NORTON META TAG

17 July 2013

A lamentation of sorts for Sunday July 14th, 2013 (the day after the Zimmerman verdict)

MANY have had much to say about the verdict in the george zimmerman trial. I do not agree with the verdict. I believe he wanted to have the "experience" of actually killing someone, and Trayvon Martin was in the wrong place at the wrong time giving zimmerman the opportunity to fulfill his fantasy. I do not believe justice has been served, but I do believe it is important to use this tragedy to promote nonviolence, racial harmony, compassion for all parties involved, and to motivate people to become active politically, to vote for candidates who will review and amend "stand your ground" laws and support reasonable gun control. Here is a great sermon on the trial and verdict and our nation and each of us from Rev Nadia Bolz-Weber, the Sarcastic Lutheran, and I recommend you listen to as well as read her message......
(My intern, and not myself is slated to preach this evening. But as the pastor of House for All Sinners and Saints, I wanted my voice to be in the room. I’m certain it will be a shaky voice.)
click here to listen along ——> 2013-07-14 NBW sermon on Trayvon Martin
I would like to take this opportunity to “stand my own ground”.
I would like to stand my ground as a voice for anti-racism and non-violence.
For gun control and a justice system that actually hands down justice.

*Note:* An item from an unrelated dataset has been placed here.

Calculated properties

Calculations on Ni3InN (space group Pm-3m) with AM05 (remark: doubtful) yield a total density of states (TDOS) at E_F of 0.388 states/eV per atom. With BLYP, we obtain for Cu5CoSn2 (space group Pmm2) (P = 2.5 GPa) a total density of states (TDOS) at E_F of 0.547 states/eV per atom. Calculations on Ta2NbC3 (space group P-3m1) (P = 1.5 GPa) with GGA-PBE yield a total density of states (TDOS) at E_F of 0.286 states/eV per atom. With rVV10, we obtain for WNbS2Te2 (space group P3m1) ([11-20] axis strained uniaxially by -2%) a total density of states (TDOS) at E_F of 0.856 states/eV per atom, an energy relative to the unstrained structure of 3.841 meV per atom and a stress along the uniaxial loading direction (positive for tension) of -2.667 GPa. Calculations on Fe2CoPd (space group P4/mmm) with rVV10 yield a total density of states (TDOS) at E_F of 0.829 states/eV per atom, a ⟨v_F⟩ of 3.058 10⁵ m/s, a spin polarization near the Fermi level of -65.74 % and a max. atomic spin moment m_s of 2.742 μB. Calculations on WTiCN (space group P-3m1) with GGA-PBE yield a total density of states (TDOS) at E_F of 0.709 states/eV per atom. Calculations on ordered PtSi0.25Ge0.75 (space group R3) with GGA-PBEsol yield a total density of states (TDOS) at E_F of 0.239 states/eV per atom. Calculations on γ-MoC with GGA-PBE yield a total density of states (TDOS) at E_F of 0.208 states/eV per atom and a ⟨v_F⟩ of 5.636 10⁵ m/s. With GGA-PBE, we obtain for L12 MnNi3 ((111) in-plane biaxial strain of +1%) a total density of states (TDOS) at E_F of 0.912 states/eV per atom, a ⟨v_F⟩ of 2.620 10⁵ m/s, a spin polarization near the Fermi level of 2.98 % and a max. atomic spin moment m_s of 3.055 μB. Measurements on unstrained MnNi3 (Cu3Au type, ordered, Pm-3m) find an ordered moment of 3.18 μB (for Mn, 298 K, neutron diffraction). With WC, we obtain for LiLa3In4 (space group I4mm) a total density of states (TDOS) at E_F of 0.850 states/eV per atom. With DFT-LDA, we obtain for CoSb6Te2 (space group P-62m) (P = 4 GPa) (remark: doubtful) a total density of states (TDOS) at E_F of 0.623 states/eV per atom. Calculations on CaGa5 (space group F-43m) (P = 1 GPa) with WC yield a total density of states (TDOS) at E_F of 0.591 states/eV per atom. With RPBE, we obtain for PtNiSi2 (space group Pmc21) ((001) in-plane biaxial strain of -1.5%) a total density of states (TDOS) at E_F of 0.234 states/eV per atom. Calculations on ordered W0.5Mo0.5N (space group Pmm2) ((010) in-plane biaxial strain of +1.5%) with GGA-PBEsol yield a total density of states (TDOS) at E_F of 0.556 states/eV per atom and a ⟨v_F⟩ of 5.051 10⁵ m/s. Calculations on ordered Ge0.25Sn0.375Si0.375 (space group R3m) (P = 2 GPa) with GGA-PBEsol yield a total density of states (TDOS) at E_F of 0.039 states/eV per atom. Calculations on La2MnAlO6 (space group P4/mmm) with GGA-PBE yield a total density of states (TDOS) at E_F of 0.219 states/eV per atom, a spin polarization near the Fermi level of -52.86 % and a max. atomic spin moment m_s of 3.185 μB. With GGA-PBEsol, we obtain for SrAu5 (space group P6/mmm) a total density of states (TDOS) at E_F of 0.344 states/eV per atom. Calculations on VSiC2 (space group P-4m2) with GGA-PBE yield a total density of states (TDOS) at E_F of 0.585 states/eV per atom, a ⟨v_F⟩ of 2.815 10⁵ m/s and a max. atomic spin moment m_s of 0.470 μB. Calculations on PtNiGeSi (space group Pmn21) ((100) in-plane biaxial strain of +2.25%) with GGA-PBEsol yield a total density of states (TDOS) at E_F of 0.304 states/eV per atom, an energy relative to the unstrained structure of 8.840 meV per atom and an avg. in-plane stress (+ = tension) of 3.820 GPa. With GGA-PBEsol, we obtain for TiNb (space group Cmmm) a total density of states (TDOS) at E_F of 1.665 states/eV per atom and a ⟨v_F⟩ of 3.635 10⁵ m/s. With GGA-PBE, we obtain for Ta2Si (space group I4/mcm) (+2% biaxial strain in the (100) plane) a total density of states (TDOS) at E_F of 0.526 states/eV per atom, an energy relative to the unstrained structure of 13.00 meV per atom and an avg. in-plane stress (+ = tension) of 6.343 GPa. With r²SCAN+SOC, we obtain for WP (space group P-6m2) a total density of states (TDOS) at E_F of 0.362 states/eV per atom and a ⟨v_F⟩ of 6.962 10⁵ m/s. Calculations on PtSe2 (space group P63/mmc) with PBE+D3(BJ) yield a total density of states (TDOS) at E_F of 0.499 states/eV per atom and a total energy relative to the octahedrally coordinated 1T polytype of 405.9 meV per atom. With WC, we obtain for NiCu (space group I41/amd) ((001) in-plane biaxial strain of +1.5%) a total density of states (TDOS) at E_F of 1.038 states/eV per atom and a ⟨v_F⟩ of 1.930 10⁵ m/s.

I would like to take this opportunity to say something defiant and super clever and something that would be memorialized for the next 48 hours in Facebook memes.
There are a million reasons for me to want to stand my ground but every time today that I have tried, I am confronted in the following ways, by, of course, myself.

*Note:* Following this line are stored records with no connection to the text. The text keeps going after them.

DFT results

EuH2 (europium(II) hydride) (Pnma) / mBEEF / largest local spin magnetic moment μ_spin: 6.715 μB
Ba2InSr (P1), La incorporated on the Ba sublattice (11-fold site), 1-in-16 replacement / PET-MAD-S 1.6 (machine-learned potential) / ΔE_sub: 0.2 eV
In2SSe2, two-dimensional (2D) nanosheet / HISS / calculated widest gap in the density of states around E_F: 2.827 eV / calculated E_gap (HOMO-LUMO): 2.827 eV
Au2RhY (I-4m2), (1 0 0) facet, 10.4 Å thick layer / LDA (remark: doubtful: it includes the strain energy of another functional's geometry) / specific surface energy: 1.9 J m-2
Al3As2Ga5Sb6 (Pm), neutral Sb-on-Ga antisite (site 5 of 5), 32-site supercell / LDA / calculated E_gap (HOMO-LUMO): 0.000 eV
La6InSn2 (P-62m), (10-10) surface, 15.0 Å film / r²SCAN / mean nearest-neighbour (NN) spacing: 3.253 angstrom / distance between the top and bottom atomic planes of the slab: 13.04 angstrom / minimum interatomic distance: 3.168 angstrom
hcp ruthenium (P63/mmc), Ag substitutional, doped with 6.25% silver / GGA-PBEsol / density of states within about 0.4 eV of the Fermi energy: 0.915 states/eV per atom
ordered WS0.25Te1.75 (P3m1), neutral S-on-Te antisite (site 1 of 7), 36-site supercell / HSE / calculated widest gap in the density of states around E_F: 0.413 eV / calculated E_gap (HOMO-LUMO): 0.413 eV
HfSSe3Ti (Pm), two-dimensional (2D) nanosheet, thickness of 3 layers / HSE06+D3(BJ) / calculated lowest direct band-gap energy E_dir: 0.653 eV
Cd3S3Te2Zn2 (Cm), (0 1 0) facet, 4.2 Å thick layer / HISS / calculated band gap: 3.5 eV
RbCaCl3 (rubidium calcium chloride) (P4/mbm) / GGA-PBEsol / formation energy from the elements: -2.3 eV atom⁻¹
CuPt7 (Fm-3m), Ag incorporated on the Pt sublattice (next to 12 Pt), 1-in-28 replacement / HSE / density of states within about 0.4 eV of the Fermi energy: 0.800 states/eV per atom
SnGe6Si (Amm2), neutral Ge-on-Si antisite, 32-atom cell, from the pure elements / GGA-PBEsol / formation energy: -0.1 eV
BaSO4 (barium sulfate) (Pnma), (0 0 1) facet, 10.7 Å thick layer / r²SCAN+D3(BJ) / ionization energy: 6.9 eV
Heusler Au2InTh, (1 1 0) facet, 12.5 Å thick layer / rev-vdW-DF2 (remark: doubtful: it includes the strain energy of another functional's geometry) / specific surface energy: 1.2 J m-2
Al2Ga2NP3 (R3m), (11-20) facet, 5.5 Å thick layer / r²SCAN / calculated lowest direct band-gap energy E_dir: 1.014 eV
CuHfTi (P4/nmm), (1 1 0) facet, 6.5 Å thick layer / r²SCAN / specific surface energy: 2.1 J m-2
AgPt4 (R-3m), neutral Pt monovacancy (next to 3 Ag and 9 Pt), 35-site supercell / HSE / density of states within about 0.4 eV of the Fermi energy: 0.840 states/eV per atom
Au6Cu5 (Immm), (0 0 1) facet, 17.8 Å thick layer / BEEF-vdW / work function φ: 5.1 eV
Au4Ge2HgS8Zn (Pm) / PET-OMAD-S (machine-learned potential) (remark: doubtful: the cell and its end members may not have kept one structure) / ΔE_mix vs. Pmn21 Au2HgGeS4 and Pmn21 Au2ZnGeS4: 2.843 meV atom⁻¹
MnO8Pt3 (R-3m) / r²SCAN (remark: not the ground state) / largest local spin magnetic moment μ_spin: 2.981 μB
C3NbTaW2 (R3m), neutral W-on-Nb antisite, supercell size: 28 atoms, reference: pure elements / BEEF-vdW (remark: doubtful: it includes the strain energy of another functional's geometry) / formation energy: 0.9 eV
MnPd2Ga (I4/mmm), (100) surface, 4.0 Å film / r²SCAN / mean nearest-neighbour (NN) spacing: 2.572 angstrom / distance between the top and bottom atomic planes of the slab: 2.318 angstrom / minimum interatomic distance: 2.556 angstrom
Bi3Br2NaO4 (Amm2), (1 1 0) facet, 5.9 Å thick layer / r²SCAN+D4 (remark: doubtful: it includes the strain energy of another functional's geometry) / specific surface energy: 0.7 J m-2
CaSnTeO6 (P312) / MACE-MPA-0+D3(BJ) (machine-learned potential) / second-order elastic constant C44: 46.77 GPa / Poisson's ratio (Voigt–Reuss–Hill average): 0.284 / aggregate compressional wave velocity V_P: 5.813 km/s / transverse elastic wave velocity in the polycrystal: 3.194 km/s / elastic Debye temperature θ_D: 443.7 K
Au6InMg (P-6m2), neutral Au monovacancy (site 2 of 2), supercell size: 24 atoms, reference: pure elements / GGA-PBEsol / formation energy: 0.6 eV
C4Nb2TaW (R3m), (11-20) facet, 4.7 Å thick layer / HSEsol / density of states within about 0.2 eV of the Fermi energy: 0.426 states/eV per atom
Ba3Cu2Pt7 (R-3m), neutral Ba monovacancy (20-fold site), supercell size: 36 atoms, reference: pure elements / PET-MAD-S 1.6 (machine-learned potential) / formation energy: 4.1 eV
AuBa4Rh2Zn (P-6m2), neutral Zn-on-Au antisite, supercell size: 32 atoms, reference: pure elements / r²SCAN+SOC / formation energy: 0.2 eV
CdCs2F6Ni (Fm-3m) / MACE-MPA-0 (machine-learned potential) (remark: not the ground state) / G_VRH: 31.35 GPa / Hill-averaged Young's modulus: 79.00 GPa / second-order elastic constant C11: 91.43 GPa / second-order elastic constant C12: 36.57 GPa / second-order elastic constant C44: 34.27 GPa / highest Gamma-point phonon wavenumber of the calculated cell: 418.1 1/cm
CaGaLaSi (Amm2) / LDA / density of states within about 0.4 eV of the Fermi energy: 0.548 states/eV per atom
Al5IrTi (P4/mmm) / GGA-PBEsol / density of states within about 0.4 eV of the Fermi energy: 0.443 states/eV per atom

1. I want to be a voice for non-violence but the reality is that this morning on NPR when I head George Zimmerman’s brother say he rejects the idea that Trayvon Martin was unarmed because the teenager was actually armed with a sidewalk on which he broke George’s nose, well, when I heard that, my first reaction was not to reach through the radio and offer that man a sign of peace, my first reaction was to reach through the radio and offer that man a punch in the throat.
2.Yesterday I heard that a Federal Law Enforcement officer at my mom’s church has shown up the last 3 Sundays carrying a concealed weapon. Which is insane and something I would normally want to post a meme about on my Facebook wall for all the liberals like me to “like” except for the fact that that law enforcement officer a) is my brother and b) carried that weapon to protect his family ever since my mother’s life has been threatened by a crazy man who wants her dead. A man who was escorted out of church last week by police.  So when I heard that my brother was armed to protect my own mom I wasn’t alarmed like any good gun control  pastor would be…, I was relieved… and now what the hell do I post on Facebook? What do I do with that?
3. Despite my politics and liberalism when a group of young black men in my neighborhood walk by I brace myself in a different way than if they were white and I hate this but it’s like 44 years of having every message I hear in the media and culture around me say that I am superior – superior by accident of birth well, 44 years of that cannot be erased completely by my university education and progressive beliefs.  So if I said that there is not residual racism in me that I simply do not know how to escape I would be lying. Even if I do have an “eracism” bumper sticker
I want to stand my own ground but this morning all I could do was quite literally stand in my own kitchen and cry. Cry for all my own inconsistencies.  Cry for all the parents of kids with brown and black skin who feel like their children can now legally be target practice on the streets of suburbia. Cry for a nation divided – both sides of which hate the other.  Cry for all the ways I silently perpetuate the things I criticize. Cry for the death threats toward my family and the death threats toward the Zimmerman family.  Cry for Tracy Martin and Sybrina Fulton whose child was shot dead and were told yesterday that it was more his fault than the fault of the shooter.
His mother Sybrina, is a woman of faith and her first public statement was a prayer
“Lord during my darkest hour I lean on you. You are all that I have. At the end of the day, GOD is still in control. Thank you all for your prayers and support. I will love you forever Trayvon!!! In the name of Jesus!!!”
So tonight I want to use her prayer as our own.
Let us pray,
Lord who taught us to love our enemies and pray for those who persecute us, in our darkest hour help us to not lean on self-righteousness but to lean only into the sweet arms of our loving savior. You are all we have. Help us to believe, even when it is hard, even when it seems like there is nothing but anger and despair, that somehow you are in control. Thank you for those who pray. When we cannot pray for our enemies may the prayers of others suffice. And help us to love. It doesn’t come as naturally as we’d like to believe. But help us to love wantonly, extravagantly, and fearlessly as you love us. And in times as dark as these help us to boldly speak the name of Jesus. The name above all names that demons fear and angels sing. It is in this name we pray, Amen.